[PATCH 0/2] Introducing the eXtensible Array (xarray)

[Date Prev][Date Next][Thread Prev][Thread Next][Date Index][Thread Index]

 



From: Matthew Wilcox <mawilcox@xxxxxxxxxxxxx>

I wrote the xarray to replace the radix tree with a better API based
on observing how programmers are currently using the radix tree, and
on how (and why) they aren't.  Conceptually, an xarray is an array of
2^BITS_PER_LONG pointers which is initially full of NULL pointers.

This is the result of about two weeks worth of hacking.  There is much
more to do; I think the most important thing remaining is to start
working on converting the page cache from the radix tree to the xarray.
That will tell me where the API could be better.  I'm sending it out
now for feedback; I know there are bugs and some half-finished code,
but I'm interested in comments on the design direction.

Improvements the xarray has over the radix tree:

 - The radix tree provides operations like other trees do; 'insert' and
   'delete'.  But what users really want is an automatically resizing
   array, and so it makes more sense to give users an API that is like
   an array -- 'load' and 'store'.
 - Locking is part of the API.  This simplifies a lot of users who
   formerly had to manage their own locking just for the radix tree.
   It also improves code generation as we can now tell RCU that we're
   holding a lock and it doesn't need to generate as much fencing code.
   The other advantage is that tree nodes can be moved (not yet
   implemented).
 - GFP flags are now parameters to calls which may need to allocate
   memory.  The radix tree forced users to decide what the allocation
   flags would be at creation time.  It's much clearer to specify them
   at allocation time.  I know the MM people disapprove of the radix
   tree using the top bits of the GFP flags for its own purpose, so
   they'll like this aspect.

How to complete this task.
Using the message on the eXtensible Array, reply briefly to each of the following:
(a) With what kind of pointers is an xarray initially full?
(b) About how many weeks of hacking produced this result?
(c) Which two operations make up the array-like API that is contrasted with 'insert' and 'delete'?

Supplied data.
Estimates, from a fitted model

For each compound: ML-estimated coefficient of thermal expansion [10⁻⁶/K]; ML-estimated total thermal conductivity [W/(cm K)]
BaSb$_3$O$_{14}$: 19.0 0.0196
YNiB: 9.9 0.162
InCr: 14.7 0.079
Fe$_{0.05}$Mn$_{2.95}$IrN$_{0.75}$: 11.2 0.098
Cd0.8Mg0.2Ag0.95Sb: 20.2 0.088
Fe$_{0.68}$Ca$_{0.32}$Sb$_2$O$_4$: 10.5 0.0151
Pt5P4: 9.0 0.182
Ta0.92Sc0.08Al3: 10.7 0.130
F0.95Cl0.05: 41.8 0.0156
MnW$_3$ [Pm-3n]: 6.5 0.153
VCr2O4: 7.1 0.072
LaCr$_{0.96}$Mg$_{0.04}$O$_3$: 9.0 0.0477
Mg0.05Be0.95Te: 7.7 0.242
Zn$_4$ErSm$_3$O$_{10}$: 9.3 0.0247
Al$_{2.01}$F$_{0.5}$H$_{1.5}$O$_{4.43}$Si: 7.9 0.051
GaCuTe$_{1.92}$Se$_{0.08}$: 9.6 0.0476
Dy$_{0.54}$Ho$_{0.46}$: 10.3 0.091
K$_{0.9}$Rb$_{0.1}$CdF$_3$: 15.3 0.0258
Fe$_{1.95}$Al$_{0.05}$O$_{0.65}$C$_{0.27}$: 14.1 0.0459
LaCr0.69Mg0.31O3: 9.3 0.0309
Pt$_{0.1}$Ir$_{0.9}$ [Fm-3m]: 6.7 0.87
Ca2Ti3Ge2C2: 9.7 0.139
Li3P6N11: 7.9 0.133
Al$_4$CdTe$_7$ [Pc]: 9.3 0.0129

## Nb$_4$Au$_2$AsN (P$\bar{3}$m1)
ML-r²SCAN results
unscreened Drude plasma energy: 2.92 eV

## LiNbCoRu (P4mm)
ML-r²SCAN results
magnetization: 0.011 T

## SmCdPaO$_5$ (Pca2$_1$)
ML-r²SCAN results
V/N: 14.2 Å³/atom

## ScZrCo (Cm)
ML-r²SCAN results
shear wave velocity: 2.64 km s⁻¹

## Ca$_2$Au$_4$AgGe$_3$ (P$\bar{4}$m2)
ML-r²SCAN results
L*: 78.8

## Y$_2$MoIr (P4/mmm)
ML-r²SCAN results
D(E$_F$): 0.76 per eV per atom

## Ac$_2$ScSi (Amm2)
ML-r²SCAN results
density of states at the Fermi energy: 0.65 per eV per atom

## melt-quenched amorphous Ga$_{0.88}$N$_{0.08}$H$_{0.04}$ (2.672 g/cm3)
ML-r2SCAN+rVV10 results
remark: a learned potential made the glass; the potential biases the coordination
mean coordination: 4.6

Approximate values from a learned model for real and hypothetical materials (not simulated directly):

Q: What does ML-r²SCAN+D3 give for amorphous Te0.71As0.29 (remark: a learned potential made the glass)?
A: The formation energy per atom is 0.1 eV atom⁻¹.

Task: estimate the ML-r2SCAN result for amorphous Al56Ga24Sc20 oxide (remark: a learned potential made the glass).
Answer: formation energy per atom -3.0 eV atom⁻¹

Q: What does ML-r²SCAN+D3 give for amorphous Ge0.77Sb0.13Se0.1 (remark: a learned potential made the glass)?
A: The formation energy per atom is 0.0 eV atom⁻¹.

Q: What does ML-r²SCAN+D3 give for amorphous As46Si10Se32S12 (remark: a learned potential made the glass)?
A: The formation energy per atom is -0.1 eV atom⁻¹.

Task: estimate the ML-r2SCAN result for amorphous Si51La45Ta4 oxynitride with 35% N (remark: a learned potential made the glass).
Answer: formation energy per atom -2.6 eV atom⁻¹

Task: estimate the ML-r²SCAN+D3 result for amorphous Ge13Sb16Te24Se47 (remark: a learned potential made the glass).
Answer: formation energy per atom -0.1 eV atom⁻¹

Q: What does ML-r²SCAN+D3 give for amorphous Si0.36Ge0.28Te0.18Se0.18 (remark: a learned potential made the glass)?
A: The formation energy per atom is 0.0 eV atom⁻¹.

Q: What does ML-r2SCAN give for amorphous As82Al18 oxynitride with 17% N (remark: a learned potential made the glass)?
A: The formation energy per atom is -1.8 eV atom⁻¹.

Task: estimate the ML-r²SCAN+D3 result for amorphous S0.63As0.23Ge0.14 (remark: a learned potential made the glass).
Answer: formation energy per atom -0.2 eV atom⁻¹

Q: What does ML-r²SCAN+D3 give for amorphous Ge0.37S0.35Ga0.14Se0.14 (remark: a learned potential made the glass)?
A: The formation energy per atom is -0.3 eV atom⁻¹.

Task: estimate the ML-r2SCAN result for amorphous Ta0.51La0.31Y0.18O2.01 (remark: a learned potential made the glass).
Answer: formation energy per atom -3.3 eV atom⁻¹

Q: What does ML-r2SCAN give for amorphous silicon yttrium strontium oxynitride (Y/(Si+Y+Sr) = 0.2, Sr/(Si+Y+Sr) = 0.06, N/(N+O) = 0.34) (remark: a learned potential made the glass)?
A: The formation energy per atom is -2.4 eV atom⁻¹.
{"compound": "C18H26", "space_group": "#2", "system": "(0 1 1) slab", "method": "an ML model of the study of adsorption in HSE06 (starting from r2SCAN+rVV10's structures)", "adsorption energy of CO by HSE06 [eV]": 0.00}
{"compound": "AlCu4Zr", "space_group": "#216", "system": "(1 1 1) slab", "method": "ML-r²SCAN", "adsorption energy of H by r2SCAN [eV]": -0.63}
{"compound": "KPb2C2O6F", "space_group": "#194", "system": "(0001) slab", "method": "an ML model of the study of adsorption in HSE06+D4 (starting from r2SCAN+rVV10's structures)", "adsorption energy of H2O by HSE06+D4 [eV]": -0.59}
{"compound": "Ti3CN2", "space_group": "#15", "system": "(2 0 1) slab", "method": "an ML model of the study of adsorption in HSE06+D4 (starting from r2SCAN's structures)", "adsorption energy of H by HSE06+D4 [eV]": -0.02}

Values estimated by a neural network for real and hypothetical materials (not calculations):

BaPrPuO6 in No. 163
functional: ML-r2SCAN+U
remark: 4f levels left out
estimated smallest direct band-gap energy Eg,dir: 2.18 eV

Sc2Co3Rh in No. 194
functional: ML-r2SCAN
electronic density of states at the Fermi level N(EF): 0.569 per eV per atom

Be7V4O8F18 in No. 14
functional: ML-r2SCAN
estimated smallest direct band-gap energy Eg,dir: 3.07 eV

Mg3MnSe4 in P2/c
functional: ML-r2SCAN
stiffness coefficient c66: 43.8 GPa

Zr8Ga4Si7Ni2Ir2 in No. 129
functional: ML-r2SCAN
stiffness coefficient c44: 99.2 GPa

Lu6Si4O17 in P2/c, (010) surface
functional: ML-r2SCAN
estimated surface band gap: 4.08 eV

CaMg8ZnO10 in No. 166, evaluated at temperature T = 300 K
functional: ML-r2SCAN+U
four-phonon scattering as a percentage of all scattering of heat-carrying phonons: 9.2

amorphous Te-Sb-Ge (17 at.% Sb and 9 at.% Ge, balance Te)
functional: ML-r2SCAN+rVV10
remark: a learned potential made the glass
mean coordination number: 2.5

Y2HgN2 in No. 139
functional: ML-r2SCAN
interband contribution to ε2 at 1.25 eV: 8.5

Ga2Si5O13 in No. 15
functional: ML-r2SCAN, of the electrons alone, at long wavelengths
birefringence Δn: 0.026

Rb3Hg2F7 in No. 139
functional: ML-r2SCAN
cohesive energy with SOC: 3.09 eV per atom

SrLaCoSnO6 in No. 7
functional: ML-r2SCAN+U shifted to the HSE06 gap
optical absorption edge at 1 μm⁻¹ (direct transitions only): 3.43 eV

Answer to the exercise.
(a) NULL pointers
(b) About two weeks
(c) 'load' and 'store'